WHAT YOU SHOULD DO — Give back exactly the lines of the entries below from the line with "Te 1.327 5.774 17.66" to the line with "Se 2.144 4.096 14.595", inclusive, and only those.

** Opening DATASET RECORDS block **

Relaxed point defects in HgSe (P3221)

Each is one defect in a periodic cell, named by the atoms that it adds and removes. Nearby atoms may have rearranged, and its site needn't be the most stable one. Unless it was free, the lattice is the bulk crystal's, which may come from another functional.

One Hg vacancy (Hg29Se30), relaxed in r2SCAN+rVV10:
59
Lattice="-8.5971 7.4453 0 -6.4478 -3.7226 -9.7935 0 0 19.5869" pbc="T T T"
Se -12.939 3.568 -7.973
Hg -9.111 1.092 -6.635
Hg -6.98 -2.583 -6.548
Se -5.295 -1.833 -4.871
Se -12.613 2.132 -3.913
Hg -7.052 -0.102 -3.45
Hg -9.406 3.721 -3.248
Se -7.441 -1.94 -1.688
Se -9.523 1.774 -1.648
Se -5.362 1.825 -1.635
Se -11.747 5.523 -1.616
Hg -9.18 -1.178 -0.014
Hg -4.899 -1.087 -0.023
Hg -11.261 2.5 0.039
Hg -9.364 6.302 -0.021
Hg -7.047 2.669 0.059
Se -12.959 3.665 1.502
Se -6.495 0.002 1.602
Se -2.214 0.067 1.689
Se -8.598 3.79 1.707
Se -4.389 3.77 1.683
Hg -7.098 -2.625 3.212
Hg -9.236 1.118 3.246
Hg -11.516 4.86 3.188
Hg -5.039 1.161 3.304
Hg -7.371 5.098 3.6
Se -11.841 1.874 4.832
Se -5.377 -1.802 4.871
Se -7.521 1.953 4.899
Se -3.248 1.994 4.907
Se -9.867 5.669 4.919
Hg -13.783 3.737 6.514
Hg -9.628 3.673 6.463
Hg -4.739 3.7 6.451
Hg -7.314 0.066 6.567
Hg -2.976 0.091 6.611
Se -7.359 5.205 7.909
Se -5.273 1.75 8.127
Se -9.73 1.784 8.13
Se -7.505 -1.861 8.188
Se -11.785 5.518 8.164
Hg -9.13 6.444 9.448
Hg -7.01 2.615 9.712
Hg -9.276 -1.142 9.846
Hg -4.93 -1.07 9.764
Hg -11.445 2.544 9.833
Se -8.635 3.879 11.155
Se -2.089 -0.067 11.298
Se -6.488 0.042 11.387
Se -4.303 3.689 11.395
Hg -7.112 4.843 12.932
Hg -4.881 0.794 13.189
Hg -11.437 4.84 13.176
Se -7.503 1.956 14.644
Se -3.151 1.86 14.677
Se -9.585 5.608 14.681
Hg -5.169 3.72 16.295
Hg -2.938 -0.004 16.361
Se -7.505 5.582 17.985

** Closing DATASET RECORDS block **
** Opening DATASET RECORDS block **

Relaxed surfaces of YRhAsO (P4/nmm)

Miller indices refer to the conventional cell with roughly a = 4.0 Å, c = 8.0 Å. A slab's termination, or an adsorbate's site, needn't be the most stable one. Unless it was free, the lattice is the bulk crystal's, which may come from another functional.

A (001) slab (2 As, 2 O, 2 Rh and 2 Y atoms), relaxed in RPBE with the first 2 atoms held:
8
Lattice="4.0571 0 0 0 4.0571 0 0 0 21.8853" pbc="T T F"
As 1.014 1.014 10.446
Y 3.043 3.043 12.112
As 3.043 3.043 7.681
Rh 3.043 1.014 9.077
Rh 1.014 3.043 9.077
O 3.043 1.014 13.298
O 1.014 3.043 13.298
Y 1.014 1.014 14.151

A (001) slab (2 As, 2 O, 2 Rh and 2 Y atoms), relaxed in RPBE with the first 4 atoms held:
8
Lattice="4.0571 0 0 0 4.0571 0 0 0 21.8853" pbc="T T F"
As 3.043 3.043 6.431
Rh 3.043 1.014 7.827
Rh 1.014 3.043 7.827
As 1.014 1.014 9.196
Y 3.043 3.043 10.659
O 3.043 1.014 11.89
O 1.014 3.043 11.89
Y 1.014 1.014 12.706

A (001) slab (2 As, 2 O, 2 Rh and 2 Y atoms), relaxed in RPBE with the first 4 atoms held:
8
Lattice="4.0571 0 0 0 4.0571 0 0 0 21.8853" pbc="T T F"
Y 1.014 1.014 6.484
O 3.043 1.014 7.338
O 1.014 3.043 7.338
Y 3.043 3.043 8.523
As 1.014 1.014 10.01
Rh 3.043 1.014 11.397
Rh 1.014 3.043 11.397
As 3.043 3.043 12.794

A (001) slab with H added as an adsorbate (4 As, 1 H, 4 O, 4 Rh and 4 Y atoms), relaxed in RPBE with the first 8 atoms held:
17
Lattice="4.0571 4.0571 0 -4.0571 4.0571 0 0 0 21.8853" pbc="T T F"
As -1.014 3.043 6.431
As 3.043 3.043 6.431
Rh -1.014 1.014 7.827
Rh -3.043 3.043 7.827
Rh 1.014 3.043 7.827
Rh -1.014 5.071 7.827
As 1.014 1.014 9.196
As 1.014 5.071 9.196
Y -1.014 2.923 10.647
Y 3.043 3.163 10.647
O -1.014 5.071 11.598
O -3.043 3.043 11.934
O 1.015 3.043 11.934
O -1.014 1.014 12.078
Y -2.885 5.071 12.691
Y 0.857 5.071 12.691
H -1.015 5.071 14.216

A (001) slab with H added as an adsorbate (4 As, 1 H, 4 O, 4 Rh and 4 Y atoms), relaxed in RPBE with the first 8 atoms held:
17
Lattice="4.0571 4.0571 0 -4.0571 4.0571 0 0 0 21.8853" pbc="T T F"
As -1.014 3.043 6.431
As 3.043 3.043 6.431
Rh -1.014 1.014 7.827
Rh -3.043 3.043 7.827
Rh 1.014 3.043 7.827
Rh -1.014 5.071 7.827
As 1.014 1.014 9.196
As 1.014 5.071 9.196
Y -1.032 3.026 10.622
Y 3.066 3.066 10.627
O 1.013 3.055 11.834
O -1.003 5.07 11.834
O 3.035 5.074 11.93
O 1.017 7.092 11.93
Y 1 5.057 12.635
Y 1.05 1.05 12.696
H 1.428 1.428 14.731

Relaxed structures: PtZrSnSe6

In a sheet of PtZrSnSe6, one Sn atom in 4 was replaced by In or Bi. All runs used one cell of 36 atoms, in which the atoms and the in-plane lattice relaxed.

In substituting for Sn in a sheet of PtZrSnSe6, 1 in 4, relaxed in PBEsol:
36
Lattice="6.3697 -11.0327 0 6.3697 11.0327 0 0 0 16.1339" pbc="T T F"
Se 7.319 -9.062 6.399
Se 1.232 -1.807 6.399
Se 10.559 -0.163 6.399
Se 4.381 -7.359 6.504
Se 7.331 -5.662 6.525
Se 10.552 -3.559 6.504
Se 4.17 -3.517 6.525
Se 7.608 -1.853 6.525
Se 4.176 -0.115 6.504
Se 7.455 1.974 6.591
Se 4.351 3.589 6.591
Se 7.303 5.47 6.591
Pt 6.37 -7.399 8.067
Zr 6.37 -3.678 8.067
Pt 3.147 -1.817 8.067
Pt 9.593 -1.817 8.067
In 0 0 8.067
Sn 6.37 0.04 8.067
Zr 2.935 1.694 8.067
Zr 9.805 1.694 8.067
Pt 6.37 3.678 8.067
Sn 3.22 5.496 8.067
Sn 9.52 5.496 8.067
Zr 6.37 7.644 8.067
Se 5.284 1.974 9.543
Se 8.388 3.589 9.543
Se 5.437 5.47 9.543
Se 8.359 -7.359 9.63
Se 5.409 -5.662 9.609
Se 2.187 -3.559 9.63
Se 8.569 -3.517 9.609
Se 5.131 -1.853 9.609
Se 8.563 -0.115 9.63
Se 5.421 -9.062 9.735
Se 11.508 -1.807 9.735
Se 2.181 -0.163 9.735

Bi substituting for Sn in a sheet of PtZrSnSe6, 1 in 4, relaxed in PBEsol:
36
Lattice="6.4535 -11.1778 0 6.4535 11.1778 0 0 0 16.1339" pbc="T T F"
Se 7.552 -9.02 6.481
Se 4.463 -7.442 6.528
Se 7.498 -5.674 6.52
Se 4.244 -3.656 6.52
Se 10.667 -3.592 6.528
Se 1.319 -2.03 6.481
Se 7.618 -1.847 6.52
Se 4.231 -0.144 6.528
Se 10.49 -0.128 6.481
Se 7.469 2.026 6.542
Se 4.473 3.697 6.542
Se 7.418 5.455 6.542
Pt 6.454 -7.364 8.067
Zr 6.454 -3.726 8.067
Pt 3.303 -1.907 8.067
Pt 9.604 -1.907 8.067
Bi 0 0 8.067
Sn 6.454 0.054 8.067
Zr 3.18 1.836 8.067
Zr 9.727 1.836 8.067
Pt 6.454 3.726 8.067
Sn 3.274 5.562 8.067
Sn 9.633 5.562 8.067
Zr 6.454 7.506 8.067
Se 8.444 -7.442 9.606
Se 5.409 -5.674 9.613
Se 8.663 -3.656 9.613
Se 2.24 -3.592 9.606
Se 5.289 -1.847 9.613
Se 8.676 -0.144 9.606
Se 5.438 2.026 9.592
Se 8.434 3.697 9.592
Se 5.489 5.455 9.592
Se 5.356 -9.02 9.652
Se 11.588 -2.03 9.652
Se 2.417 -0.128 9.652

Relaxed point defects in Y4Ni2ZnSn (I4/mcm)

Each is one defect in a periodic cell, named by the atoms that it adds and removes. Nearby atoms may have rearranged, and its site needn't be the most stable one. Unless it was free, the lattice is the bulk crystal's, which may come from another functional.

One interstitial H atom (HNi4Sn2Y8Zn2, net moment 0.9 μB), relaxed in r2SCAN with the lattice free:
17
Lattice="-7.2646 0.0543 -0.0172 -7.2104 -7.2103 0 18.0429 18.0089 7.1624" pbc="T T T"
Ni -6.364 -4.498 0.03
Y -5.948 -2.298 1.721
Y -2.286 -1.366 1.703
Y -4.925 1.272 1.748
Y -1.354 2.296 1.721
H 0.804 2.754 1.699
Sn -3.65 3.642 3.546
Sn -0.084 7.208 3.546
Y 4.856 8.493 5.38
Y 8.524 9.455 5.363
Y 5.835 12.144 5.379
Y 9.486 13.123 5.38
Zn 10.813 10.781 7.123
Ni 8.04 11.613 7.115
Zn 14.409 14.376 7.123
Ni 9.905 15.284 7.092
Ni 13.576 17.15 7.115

** Closing DATASET RECORDS block **
** Opening DATASET RECORDS block **

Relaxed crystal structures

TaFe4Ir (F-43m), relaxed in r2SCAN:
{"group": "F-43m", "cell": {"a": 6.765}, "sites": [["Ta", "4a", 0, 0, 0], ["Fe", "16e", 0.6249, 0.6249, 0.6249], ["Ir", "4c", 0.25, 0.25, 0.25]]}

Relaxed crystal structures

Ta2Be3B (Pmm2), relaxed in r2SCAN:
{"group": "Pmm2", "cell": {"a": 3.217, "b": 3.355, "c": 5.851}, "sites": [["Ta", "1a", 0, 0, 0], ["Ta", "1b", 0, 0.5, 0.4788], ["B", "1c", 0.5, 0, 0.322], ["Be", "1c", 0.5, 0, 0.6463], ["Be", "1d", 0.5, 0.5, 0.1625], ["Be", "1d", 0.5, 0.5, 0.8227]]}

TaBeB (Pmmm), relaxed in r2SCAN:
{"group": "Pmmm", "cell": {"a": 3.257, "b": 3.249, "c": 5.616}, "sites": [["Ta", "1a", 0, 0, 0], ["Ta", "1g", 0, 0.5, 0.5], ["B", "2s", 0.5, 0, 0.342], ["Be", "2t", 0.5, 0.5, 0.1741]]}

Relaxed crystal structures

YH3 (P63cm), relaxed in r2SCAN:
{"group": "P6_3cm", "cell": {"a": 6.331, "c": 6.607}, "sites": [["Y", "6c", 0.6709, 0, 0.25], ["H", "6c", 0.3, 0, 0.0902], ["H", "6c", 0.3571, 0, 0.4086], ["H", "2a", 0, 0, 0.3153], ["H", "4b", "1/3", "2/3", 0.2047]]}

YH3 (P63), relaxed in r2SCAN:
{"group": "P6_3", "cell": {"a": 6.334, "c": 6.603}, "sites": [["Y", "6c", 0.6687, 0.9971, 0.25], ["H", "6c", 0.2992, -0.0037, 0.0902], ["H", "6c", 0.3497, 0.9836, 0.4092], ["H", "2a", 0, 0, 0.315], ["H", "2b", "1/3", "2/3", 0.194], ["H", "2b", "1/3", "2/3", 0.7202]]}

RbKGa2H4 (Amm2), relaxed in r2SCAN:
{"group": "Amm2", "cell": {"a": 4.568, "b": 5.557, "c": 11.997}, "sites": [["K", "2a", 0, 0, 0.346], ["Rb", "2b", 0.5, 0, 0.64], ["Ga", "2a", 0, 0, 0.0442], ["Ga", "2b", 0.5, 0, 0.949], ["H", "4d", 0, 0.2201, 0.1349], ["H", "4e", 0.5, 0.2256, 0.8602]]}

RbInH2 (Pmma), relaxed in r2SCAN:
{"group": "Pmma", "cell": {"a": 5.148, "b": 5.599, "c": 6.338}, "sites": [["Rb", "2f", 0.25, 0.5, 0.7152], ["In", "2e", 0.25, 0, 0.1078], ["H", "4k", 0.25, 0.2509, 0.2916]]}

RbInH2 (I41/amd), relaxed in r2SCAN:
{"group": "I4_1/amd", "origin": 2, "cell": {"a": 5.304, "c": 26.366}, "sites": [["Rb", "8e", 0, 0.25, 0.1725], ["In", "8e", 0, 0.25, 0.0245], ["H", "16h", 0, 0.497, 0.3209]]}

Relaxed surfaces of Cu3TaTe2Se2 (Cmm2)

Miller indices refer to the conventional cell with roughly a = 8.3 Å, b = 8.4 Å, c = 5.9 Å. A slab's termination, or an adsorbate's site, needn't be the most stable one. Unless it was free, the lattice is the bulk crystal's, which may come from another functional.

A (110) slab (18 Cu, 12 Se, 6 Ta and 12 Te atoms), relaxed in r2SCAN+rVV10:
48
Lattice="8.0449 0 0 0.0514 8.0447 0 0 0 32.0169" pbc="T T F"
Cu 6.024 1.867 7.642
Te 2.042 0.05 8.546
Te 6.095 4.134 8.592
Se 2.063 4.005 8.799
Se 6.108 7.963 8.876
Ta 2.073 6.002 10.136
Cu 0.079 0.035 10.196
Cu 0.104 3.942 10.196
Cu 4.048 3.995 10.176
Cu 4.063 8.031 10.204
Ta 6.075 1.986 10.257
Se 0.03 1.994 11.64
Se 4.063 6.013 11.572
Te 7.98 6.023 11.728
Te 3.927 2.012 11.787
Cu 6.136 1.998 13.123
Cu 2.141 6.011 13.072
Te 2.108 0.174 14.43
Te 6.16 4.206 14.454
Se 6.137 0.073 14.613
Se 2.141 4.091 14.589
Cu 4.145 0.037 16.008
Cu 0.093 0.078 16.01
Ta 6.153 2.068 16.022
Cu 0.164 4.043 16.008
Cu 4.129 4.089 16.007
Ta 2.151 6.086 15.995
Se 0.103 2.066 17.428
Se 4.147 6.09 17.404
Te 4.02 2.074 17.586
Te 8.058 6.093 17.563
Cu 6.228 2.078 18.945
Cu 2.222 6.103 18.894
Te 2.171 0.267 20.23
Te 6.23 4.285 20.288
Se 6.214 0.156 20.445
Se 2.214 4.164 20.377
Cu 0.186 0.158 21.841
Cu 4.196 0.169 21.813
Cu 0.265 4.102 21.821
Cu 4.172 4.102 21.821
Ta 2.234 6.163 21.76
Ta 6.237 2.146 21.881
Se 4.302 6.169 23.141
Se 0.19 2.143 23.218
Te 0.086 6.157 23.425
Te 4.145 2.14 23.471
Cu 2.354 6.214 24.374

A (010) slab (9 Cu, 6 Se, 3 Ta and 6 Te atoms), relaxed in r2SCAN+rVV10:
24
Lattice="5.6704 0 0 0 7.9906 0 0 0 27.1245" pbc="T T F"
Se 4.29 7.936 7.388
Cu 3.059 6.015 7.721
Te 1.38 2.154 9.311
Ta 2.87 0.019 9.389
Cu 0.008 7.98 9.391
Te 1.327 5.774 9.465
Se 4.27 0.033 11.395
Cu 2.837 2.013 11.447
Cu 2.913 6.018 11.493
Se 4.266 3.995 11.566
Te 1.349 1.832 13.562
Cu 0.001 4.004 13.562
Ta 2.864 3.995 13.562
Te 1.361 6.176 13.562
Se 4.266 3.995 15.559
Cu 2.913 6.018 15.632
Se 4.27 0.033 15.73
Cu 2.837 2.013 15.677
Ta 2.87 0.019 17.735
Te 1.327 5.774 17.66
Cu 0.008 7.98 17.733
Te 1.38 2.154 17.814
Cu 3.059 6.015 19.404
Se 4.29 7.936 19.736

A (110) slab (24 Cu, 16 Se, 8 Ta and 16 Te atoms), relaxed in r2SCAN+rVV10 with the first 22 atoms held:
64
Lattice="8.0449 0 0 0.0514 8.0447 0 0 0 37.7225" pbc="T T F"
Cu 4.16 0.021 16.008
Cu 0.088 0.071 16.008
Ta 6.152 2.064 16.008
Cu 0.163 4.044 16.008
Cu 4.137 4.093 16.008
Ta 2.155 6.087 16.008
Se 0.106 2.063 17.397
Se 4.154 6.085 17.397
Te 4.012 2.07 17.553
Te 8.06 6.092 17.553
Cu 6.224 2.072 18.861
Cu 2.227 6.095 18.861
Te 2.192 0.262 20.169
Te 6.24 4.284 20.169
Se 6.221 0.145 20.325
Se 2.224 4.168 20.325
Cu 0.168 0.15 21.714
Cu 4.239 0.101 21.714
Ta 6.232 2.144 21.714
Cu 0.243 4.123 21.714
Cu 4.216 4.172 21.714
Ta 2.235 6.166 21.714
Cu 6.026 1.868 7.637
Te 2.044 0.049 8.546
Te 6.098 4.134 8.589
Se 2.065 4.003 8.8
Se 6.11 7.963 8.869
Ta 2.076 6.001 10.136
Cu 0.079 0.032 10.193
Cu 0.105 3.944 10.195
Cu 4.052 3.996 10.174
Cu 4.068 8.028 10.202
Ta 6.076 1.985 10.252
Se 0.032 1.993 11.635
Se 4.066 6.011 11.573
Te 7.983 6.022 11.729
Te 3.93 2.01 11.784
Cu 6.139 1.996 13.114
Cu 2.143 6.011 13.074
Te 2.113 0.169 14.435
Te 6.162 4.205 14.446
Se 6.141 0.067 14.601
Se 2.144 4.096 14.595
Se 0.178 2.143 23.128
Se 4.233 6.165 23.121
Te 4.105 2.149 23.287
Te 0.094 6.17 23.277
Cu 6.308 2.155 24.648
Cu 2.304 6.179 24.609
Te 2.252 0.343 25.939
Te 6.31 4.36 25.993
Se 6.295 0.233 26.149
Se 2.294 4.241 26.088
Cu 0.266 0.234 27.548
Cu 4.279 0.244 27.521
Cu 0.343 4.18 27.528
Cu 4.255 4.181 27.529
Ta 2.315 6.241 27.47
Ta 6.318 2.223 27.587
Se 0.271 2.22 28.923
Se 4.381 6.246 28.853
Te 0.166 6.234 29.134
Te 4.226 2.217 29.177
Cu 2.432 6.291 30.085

** Closing DATASET RECORDS block **

EXPECTED ANSWER —
Te 1.327 5.774 17.66
Cu 0.008 7.98 17.733
Te 1.38 2.154 17.814
Cu 3.059 6.015 19.404
Se 4.29 7.936 19.736

A (110) slab (24 Cu, 16 Se, 8 Ta and 16 Te atoms), relaxed in r2SCAN+rVV10 with the first 22 atoms held:
64
Lattice="8.0449 0 0 0.0514 8.0447 0 0 0 37.7225" pbc="T T F"
Cu 4.16 0.021 16.008
Cu 0.088 0.071 16.008
Ta 6.152 2.064 16.008
Cu 0.163 4.044 16.008
Cu 4.137 4.093 16.008
Ta 2.155 6.087 16.008
Se 0.106 2.063 17.397
Se 4.154 6.085 17.397
Te 4.012 2.07 17.553
Te 8.06 6.092 17.553
Cu 6.224 2.072 18.861
Cu 2.227 6.095 18.861
Te 2.192 0.262 20.169
Te 6.24 4.284 20.169
Se 6.221 0.145 20.325
Se 2.224 4.168 20.325
Cu 0.168 0.15 21.714
Cu 4.239 0.101 21.714
Ta 6.232 2.144 21.714
Cu 0.243 4.123 21.714
Cu 4.216 4.172 21.714
Ta 2.235 6.166 21.714
Cu 6.026 1.868 7.637
Te 2.044 0.049 8.546
Te 6.098 4.134 8.589
Se 2.065 4.003 8.8
Se 6.11 7.963 8.869
Ta 2.076 6.001 10.136
Cu 0.079 0.032 10.193
Cu 0.105 3.944 10.195
Cu 4.052 3.996 10.174
Cu 4.068 8.028 10.202
Ta 6.076 1.985 10.252
Se 0.032 1.993 11.635
Se 4.066 6.011 11.573
Te 7.983 6.022 11.729
Te 3.93 2.01 11.784
Cu 6.139 1.996 13.114
Cu 2.143 6.011 13.074
Te 2.113 0.169 14.435
Te 6.162 4.205 14.446
Se 6.141 0.067 14.601
Se 2.144 4.096 14.595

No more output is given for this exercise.